There are two situations a credit card can increase your interest rate:

  1. If the Bank of England base rate goes up and your credit card tracks that rate

  2. When your credit card decides to increase your interest rate.

It is important you know what is happening when your interest rate rises, as in the second case you have the right to reject this change.

Base rate changes

Many credit cards now track the Bank of England base rate, but not all do. Your credit card T&Cs will say if your card does.

Here the standard interest rate on the card will increase automatically as the base rate changes. The new rate will be shown on your next credit card statement.

These changes only apply to standard interest rates. They won’t affect you while you are on a 0% balance transfer or any other promotional rate. They also won’t apply if you are on an installment plan to help you repay the card balance more quickly.

The Bank of England base rate was increased several times by between 0.25% and 0.75% last year and was increased again in January 2023 by 0.5%. Each of these changes is small, but they are starting to add up to a significant amount.

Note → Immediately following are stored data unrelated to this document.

{"compound": "B4N", "space_group": "Cm", "system": "neutral N vacancy, N-rich", "method": "ML-r²SCAN", "energy of formation [eV]": 5.35}
{"compound": "MnNiCr₁₀N₁₂", "space_group": "P4mm", "system": "neutral missing N atom (VN), μ_N at the N-rich limit", "method": "ML-r²SCAN", "energy of formation [eV]": 0.49}
{"compound": "La₂Si₂ON₄", "space_group": "P2₁", "system": "neutral missing N atom (VN), μ_N at the N-rich limit", "method": "ML-r2SCAN+U", "energy of formation [eV]": 4.40}
{"compound": "NiPS", "space_group": "P2₁3", "system": "neutral missing S atom (VS), μ_S at the S-rich limit", "method": "ML-r2SCAN+rVV10", "energy of formation [eV]": 1.97}
{"compound": "Cs₂UO₂Br₄", "space_group": "P2₁/c", "system": "neutral missing O atom (VO), μ_O at the O-rich limit", "method": "ML-HSE", "energy of formation [eV]": 3.73}
{"compound": "SrCd₂Cu", "space_group": "Cmcm", "system": "neutral missing Cu atom (VCu), μ_Cu at the Cu-rich limit", "method": "ML-r²SCAN", "energy of formation [eV]": 0.40}
{"compound": "Dy₂C₂Pb", "space_group": "P4/mbm", "system": "neutral missing Pb atom (VPb), μ_Pb at the Pb-rich limit", "method": "ML-r²SCAN", "energy of formation [eV]": 1.07}
{"compound": "BaPt₂PAl", "space_group": "P2₁/m", "system": "neutral missing Ba atom (VBa), μ_Ba at the Ba-rich limit", "method": "ML-r2SCAN+rVV10", "energy of formation [eV]": 3.83}
{"compound": "Cd₂Ga₃P₃Se₂", "space_group": "P6₃/mmc", "system": "neutral missing P atom (VP), μ_P at the P-rich limit", "method": "ML-r2SCAN+rVV10", "energy of formation [eV]": 3.26}
{"compound": "Pu12Ga27Ru4O15", "space_group": "P63/mmc", "system": "neutral Ga vacancy, Ga-rich", "method": "ML-r²SCAN", "energy of formation [eV]": 1.07}
{"compound": "GeSe₂", "space_group": "I4̄2d", "system": "neutral missing Se atom (VSe), μ_Se at the Se-rich limit", "method": "ML-r2SCAN+rVV10", "energy of formation [eV]": 1.48}
{"compound": "UNCl", "space_group": "Pm", "system": "neutral Cl vacancy, Cl-rich", "method": "ML-r2SCAN+rVV10", "energy of formation [eV]": 3.87}
{"compound": "CaAs₂O₆", "space_group": "P3̄1m", "system": "neutral missing Ca atom (VCa), μ_Ca at the Ca-rich limit", "method": "ML-r²SCAN", "energy of formation [eV]": 13.08}
{"compound": "AgHg₂GaSe₄", "space_group": "I4̄2m", "system": "neutral missing Ag atom (VAg), μ_Ag at the Ag-rich limit", "method": "ML-r2SCAN+rVV10", "energy of formation [eV]": 0.72}
{"compound": "BaBi₄S₈", "space_group": "Pmn2₁", "system": "neutral missing S atom (VS), μ_S at the S-rich limit", "method": "ML-r2SCAN+rVV10", "energy of formation [eV]": 0.74}
{"compound": "Ba₂MgN₂", "space_group": "I4/mmm", "system": "neutral missing Mg atom (VMg), μ_Mg at the Mg-rich limit", "method": "ML-r²SCAN", "energy of formation [eV]": 2.89}
{"compound": "Ba₂Au₅Ga₅", "space_group": "Amm2", "system": "neutral missing Ba atom (VBa), μ_Ba at the Ba-rich limit", "method": "ML-r²SCAN", "energy of formation [eV]": 2.96}
{"compound": "Sr₃CdGe₂Te₈", "space_group": "Fdd2", "system": "neutral missing Te atom (VTe), μ_Te at the Te-rich limit", "method": "ML-r2SCAN+rVV10", "energy of formation [eV]": 1.02}
{"compound": "Ti₂N", "space_group": "P3̄m1", "system": "neutral missing N atom (VN), μ_N at the N-rich limit", "method": "ML-r²SCAN", "energy of formation [eV]": 4.32}
{"compound": "Sc4Zn3Sn3Rh2O18", "space_group": "P2", "system": "neutral O vacancy, O-rich", "method": "ML-r2SCAN+rVV10", "energy of formation [eV]": 3.98}
{"compound": "NaNbMo₃O₆S₂", "space_group": "P6₃/mmc", "system": "neutral missing O atom (VO), μ_O at the O-rich limit", "method": "ML-r2SCAN+rVV10", "energy of formation [eV]": 4.96}
{"compound": "HSb₂(PO₄)₃", "space_group": "P2₁/c", "system": "neutral missing Sb atom (VSb), μ_Sb at the Sb-rich limit", "method": "ML-r2SCAN+rVV10", "energy of formation [eV]": 8.85}
{"compound": "Nb2VMo2", "space_group": "R-3m", "system": "neutral Mo vacancy, Mo-rich", "method": "ML-r²SCAN", "energy of formation [eV]": 3.35}
{"compound": "Na₂HgSnSe₄", "space_group": "Pmn2₁", "system": "neutral missing Se atom (VSe), μ_Se at the Se-rich limit", "method": "ML-r2SCAN+rVV10", "energy of formation [eV]": 1.43}
{"compound": "HfC₅N₃", "space_group": "Cmmm", "system": "neutral missing N atom (VN), μ_N at the N-rich limit", "method": "ML-r²SCAN", "energy of formation [eV]": 3.00}
{"compound": "Cu₃Se₂F₂", "space_group": "P2₁/c", "system": "neutral missing Cu atom (VCu), μ_Cu at the Cu-rich limit", "method": "ML-r²SCAN", "energy of formation [eV]": 0.77}
{"compound": "Mn5Ni5Te3Ru2O30", "space_group": "P1", "system": "neutral Te vacancy, Te-rich", "method": "ML-r²SCAN", "energy of formation [eV]": 6.10}
{"compound": "ZnIn₂P₂Te", "space_group": "R3̄c", "system": "neutral missing P atom (VP), μ_P at the P-rich limit", "method": "ML-r2SCAN+rVV10", "energy of formation [eV]": 2.58}
{"compound": "HgSnAs2", "space_group": "I-42d", "system": "neutral As vacancy, As-rich", "method": "ML-r²SCAN", "energy of formation [eV]": 1.21}
{"compound": "Ta₂CIn", "space_group": "P6₃/mmc", "system": "neutral missing Ta atom (VTa), μ_Ta at the Ta-rich limit", "method": "ML-r²SCAN", "energy of formation [eV]": 2.13}
{"compound": "Rh₃Ge", "space_group": "Pmmn", "system": "neutral missing Rh atom (VRh), μ_Rh at the Rh-rich limit", "method": "ML-r²SCAN", "energy of formation [eV]": 0.65}
{"compound": "C6H8MnO4", "space_group": "P21", "system": "neutral C vacancy, C-rich", "method": "ML-r2SCAN+rVV10", "energy of formation [eV]": 0.30}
{"compound": "LiZn2AlS4", "space_group": "Pmn21", "method": "ML-r2SCAN + spin-orbit coupling", "conduction band spin-splitting energy [meV]": 0}
{"compound": "C14H19FeO4", "space_group": "Cc", "method": "ML-r2SCAN + spin-orbit coupling", "conduction band spin-splitting energy [meV]": 0}
{"compound": "B17H17IN2", "space_group": "P-1", "method": "ML-r2SCAN + spin-orbit coupling", "conduction band spin-splitting energy [meV]": 0}
{"compound": "C₅H₉CdClSi₂S₃", "space_group": "P-1, triclinic", "method": "ML-r2SCAN + spin-orbit coupling", "conduction band spin-splitting energy [meV]": 0}
{"compound": "Tb2YPo3I3", "space_group": "P-1", "method": "ML-r2SCAN + spin-orbit coupling", "conduction band spin-splitting energy [meV]": 0}
{"compound": "NaCuHfSe₃", "space_group": "P2₁/m, monoclinic", "method": "ML-r2SCAN + spin-orbit coupling", "conduction band spin-splitting energy [meV]": 0}
{"compound": "Rb2AgCaCl5", "space_group": "Cmc21", "method": "ML-r2SCAN + spin-orbit coupling", "conduction band spin-splitting energy [meV]": 0}
{"compound": "SBr4", "space_group": "Ama2", "method": "ML-r2SCAN + spin-orbit coupling", "conduction band spin-splitting energy [meV]": 10}
{"compound": "Ca3TeO6", "space_group": "R3", "method": "ML-r2SCAN + spin-orbit coupling", "conduction band spin-splitting energy [meV]": 0}
{"compound": "Li₄ICl₃", "space_group": "Cmmm, orthorhombic", "method": "ML-r2SCAN + spin-orbit coupling", "conduction band spin-splitting energy [meV]": 0}
{"compound": "NaBaScF6", "space_group": "P-31c", "method": "ML-r2SCAN + spin-orbit coupling", "conduction band spin-splitting energy [meV]": 0}
{"compound": "TlLu₂F₇", "space_group": "Cmmm, orthorhombic", "method": "ML-r2SCAN + spin-orbit coupling", "conduction band spin-splitting energy [meV]": 0}
{"compound": "BaAcBi₂S₆", "space_group": "P2₁/c, monoclinic", "method": "ML-r2SCAN + spin-orbit coupling", "conduction band spin-splitting energy [meV]": 0}
{"compound": "Mn₂Bi₂Se₄I₃Br₄", "space_group": "P2₁/m, monoclinic", "method": "ML-r2SCAN + spin-orbit coupling", "conduction band spin-splitting energy [meV]": 0}
{"compound": "La4Ti2S5O5", "space_group": "P-1", "method": "ML-r2SCAN + spin-orbit coupling", "conduction band spin-splitting energy [meV]": 0}
{"compound": "Na4Ge6S5", "space_group": "P-62c", "method": "ML-r2SCAN + spin-orbit coupling", "conduction band spin-splitting energy [meV]": 0}
{"compound": "Sc3BO6", "space_group": "R-3", "method": "ML-r2SCAN + spin-orbit coupling", "conduction band spin-splitting energy [meV]": 0}
{"compound": "Ca₃Zr₃MoN₈", "space_group": "R-3m, rhombohedral", "method": "ML-r2SCAN + spin-orbit coupling", "conduction band spin-splitting energy [meV]": 0}
{"compound": "Cs7AlIn2Bi2Sb2", "space_group": "I-4m2", "method": "ML-r2SCAN + spin-orbit coupling", "conduction band spin-splitting energy [meV]": 0}
{"compound": "Rb4MgCdGe2", "space_group": "C2/m", "method": "ML-r2SCAN + spin-orbit coupling", "conduction band spin-splitting energy [meV]": 0}
{"compound": "Sr₂Be₂Al₂O₇", "space_group": "R-3m, rhombohedral", "method": "ML-r2SCAN + spin-orbit coupling", "conduction band spin-splitting energy [meV]": 0}
{"compound": "K₂PdO₂", "space_group": "Immm, orthorhombic", "method": "ML-r2SCAN + spin-orbit coupling", "conduction band spin-splitting energy [meV]": 0}
{"compound": "Rb₂HgO₂", "space_group": "Immm, orthorhombic", "method": "ML-r2SCAN + spin-orbit coupling", "conduction band spin-splitting energy [meV]": 0}
{"compound": "NaInCr4S8", "space_group": "P4/nbm", "method": "ML-r2SCAN + spin-orbit coupling", "conduction band spin-splitting energy [meV]": 0}
{"compound": "CaV₂CoO₆", "space_group": "Cc, monoclinic", "method": "ML-r2SCAN + spin-orbit coupling", "conduction band spin-splitting energy [meV]": 0}
{"compound": "K₃PdH₅", "space_group": "P4/mbm, tetragonal", "method": "ML-r2SCAN + spin-orbit coupling", "conduction band spin-splitting energy [meV]": 0}
{"compound": "Ca6S3O13", "space_group": "P-3m1", "method": "ML-r2SCAN + spin-orbit coupling", "conduction band spin-splitting energy [meV]": 0}
{"compound": "weberite (Na₂MgAlF₇)", "method": "ML-r2SCAN + spin-orbit coupling", "conduction band spin-splitting energy [meV]": 0}
{"compound": "NaAcPo₂", "space_group": "R-3m, rhombohedral", "method": "ML-r2SCAN + spin-orbit coupling", "conduction band spin-splitting energy [meV]": 0}
{"compound": "BCl3", "space_group": "P63/m", "method": "ML-r2SCAN + spin-orbit coupling", "conduction band spin-splitting energy [meV]": 0}
{"compound": "Rb₂TaSeCl₅", "space_group": "I4mm, tetragonal", "method": "ML-r2SCAN + spin-orbit coupling", "conduction band spin-splitting energy [meV]": 0}
{"compound": "Ca₂OSe", "space_group": "P6₃/mmc, hexagonal", "method": "ML-r2SCAN + spin-orbit coupling", "conduction band spin-splitting energy [meV]": 0}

You don’t have a right to reject an increase caused by a change in the base rate.

But see below for what your options are if you are finding it difficult to pay the card each month.

Difficulty making the card repayments?

If your credit card repayments have been causing you problems, this gets worse when the interest rate goes up as this makes the minimum payment a bit larger.

So this is a good time to think if you need some extra help:

  • if this card is your only problem debt, you could talk to the lender about a payment arrangement, where interest is frozen;

  • with other problems as well, or if you don’t feel up to talking to creditors about your difficulties, talk to us or complete our Debt Calculator to see if you can get help with a debt solution.

Payment arrangements and debt solutions can both harm your credit score, but they are practical ways of clearing too much debt with the interest being frozen. And then you don’t have to worry about any more interest rate increases!